Passage provided below:
Where did you get that gorgeous yellow dress you do all your interviews in?
That is so funny. I got that dress from I want to say ASOS. I believe it was on sale, too. That was a steal, it was a good deal.
It’s been a year since filming. How are you doing?
Oh, man. Well, a year from this, I am happy. I’m actually the happiest that I’ve ever been in my life, which is crazy, but I’m just feeling content. I’m excited. I’m feeling good, happy, and yeah, unreal.
You work as a content creator online, so what was it like to have this major thing happen in your life and have to be quiet about it for a year? Has it been difficult keeping this a secret?
Oh my God. It has been super difficult especially with the holidays and with us being together with our families – I couldn’t really share any of that. I had to make it look like I was by myself, even on vacation. So that was like extremely difficult for me, because I like to share little moments of my life. So that was super tough.
Are your dad and Cameron close now?
We do Sunday dinners, so my dad will come over on Sunday and we’ll all cook and listen to music. And right now, I’m learning how to play chess, so they’re both teaching me chess…it’s so beautiful. Yeah, like living a family.
Why did you want to be a part of this show?
End of Passage provided.
Use the interview to answer these:
(a) Where does the speaker believe the yellow dress came from?
(b) On which day of the week does the speaker's dad come over for dinner?
(c) Which game is the speaker learning to play?
Data shown below:
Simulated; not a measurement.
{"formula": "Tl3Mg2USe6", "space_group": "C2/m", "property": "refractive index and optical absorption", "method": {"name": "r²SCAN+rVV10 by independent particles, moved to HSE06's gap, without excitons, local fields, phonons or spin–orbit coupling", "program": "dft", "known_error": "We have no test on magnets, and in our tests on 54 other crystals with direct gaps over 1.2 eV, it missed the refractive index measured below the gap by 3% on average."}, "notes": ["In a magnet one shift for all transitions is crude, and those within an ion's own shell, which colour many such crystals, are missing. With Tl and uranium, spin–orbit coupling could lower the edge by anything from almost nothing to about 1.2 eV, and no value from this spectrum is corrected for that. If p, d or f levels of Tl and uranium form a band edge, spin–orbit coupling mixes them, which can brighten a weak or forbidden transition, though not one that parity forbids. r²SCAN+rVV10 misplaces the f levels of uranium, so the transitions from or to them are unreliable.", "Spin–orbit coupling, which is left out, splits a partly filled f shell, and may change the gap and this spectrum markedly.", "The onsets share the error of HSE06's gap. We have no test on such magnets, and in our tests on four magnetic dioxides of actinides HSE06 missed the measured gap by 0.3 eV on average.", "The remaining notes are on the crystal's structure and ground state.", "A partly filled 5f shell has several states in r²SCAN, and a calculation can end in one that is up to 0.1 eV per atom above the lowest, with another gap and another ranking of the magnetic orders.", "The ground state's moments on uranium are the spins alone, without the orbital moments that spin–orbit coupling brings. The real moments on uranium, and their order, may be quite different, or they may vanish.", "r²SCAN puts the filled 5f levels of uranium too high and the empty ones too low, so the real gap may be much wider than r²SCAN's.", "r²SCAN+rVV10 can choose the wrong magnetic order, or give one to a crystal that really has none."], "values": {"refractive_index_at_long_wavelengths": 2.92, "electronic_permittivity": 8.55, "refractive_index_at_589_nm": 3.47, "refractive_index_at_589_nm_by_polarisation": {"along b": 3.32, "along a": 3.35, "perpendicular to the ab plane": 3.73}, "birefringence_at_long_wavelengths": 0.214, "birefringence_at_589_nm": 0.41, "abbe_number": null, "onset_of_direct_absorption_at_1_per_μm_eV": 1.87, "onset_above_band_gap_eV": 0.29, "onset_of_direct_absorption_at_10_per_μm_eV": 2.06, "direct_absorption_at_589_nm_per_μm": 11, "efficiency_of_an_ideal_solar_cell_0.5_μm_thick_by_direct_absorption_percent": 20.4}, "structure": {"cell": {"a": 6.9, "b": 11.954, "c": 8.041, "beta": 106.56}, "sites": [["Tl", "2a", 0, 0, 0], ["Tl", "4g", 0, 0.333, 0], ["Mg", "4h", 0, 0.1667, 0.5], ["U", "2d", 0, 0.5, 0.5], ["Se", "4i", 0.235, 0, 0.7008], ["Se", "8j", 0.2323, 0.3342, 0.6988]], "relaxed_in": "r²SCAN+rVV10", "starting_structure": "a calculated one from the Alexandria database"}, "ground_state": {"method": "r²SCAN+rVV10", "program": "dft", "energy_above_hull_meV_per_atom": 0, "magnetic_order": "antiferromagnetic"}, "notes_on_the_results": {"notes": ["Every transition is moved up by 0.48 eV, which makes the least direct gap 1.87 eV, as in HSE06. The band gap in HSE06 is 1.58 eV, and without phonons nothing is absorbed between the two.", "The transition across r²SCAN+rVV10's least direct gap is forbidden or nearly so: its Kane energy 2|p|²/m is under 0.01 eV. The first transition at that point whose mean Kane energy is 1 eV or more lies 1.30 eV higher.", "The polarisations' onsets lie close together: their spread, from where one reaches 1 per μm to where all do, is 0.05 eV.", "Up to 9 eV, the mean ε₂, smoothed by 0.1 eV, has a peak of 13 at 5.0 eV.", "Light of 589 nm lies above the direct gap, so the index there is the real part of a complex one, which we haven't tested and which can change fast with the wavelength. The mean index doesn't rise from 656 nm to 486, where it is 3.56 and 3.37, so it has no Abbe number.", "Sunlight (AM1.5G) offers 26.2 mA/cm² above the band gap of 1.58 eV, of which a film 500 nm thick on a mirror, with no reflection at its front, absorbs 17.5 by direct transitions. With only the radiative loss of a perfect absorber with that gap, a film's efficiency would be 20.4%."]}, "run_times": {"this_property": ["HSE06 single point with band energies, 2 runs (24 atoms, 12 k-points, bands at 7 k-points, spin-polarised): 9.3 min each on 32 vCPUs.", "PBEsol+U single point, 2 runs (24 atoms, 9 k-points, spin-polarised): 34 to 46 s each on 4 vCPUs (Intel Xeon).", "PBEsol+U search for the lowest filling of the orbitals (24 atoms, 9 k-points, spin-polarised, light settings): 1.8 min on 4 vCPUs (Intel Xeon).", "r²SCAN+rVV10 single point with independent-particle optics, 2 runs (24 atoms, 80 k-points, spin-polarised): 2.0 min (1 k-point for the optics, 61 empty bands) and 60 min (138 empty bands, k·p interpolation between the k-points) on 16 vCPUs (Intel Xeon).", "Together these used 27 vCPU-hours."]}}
End of Data shown.
Solved exercise =
(a) ASOS
(b) Sunday
(c) Chess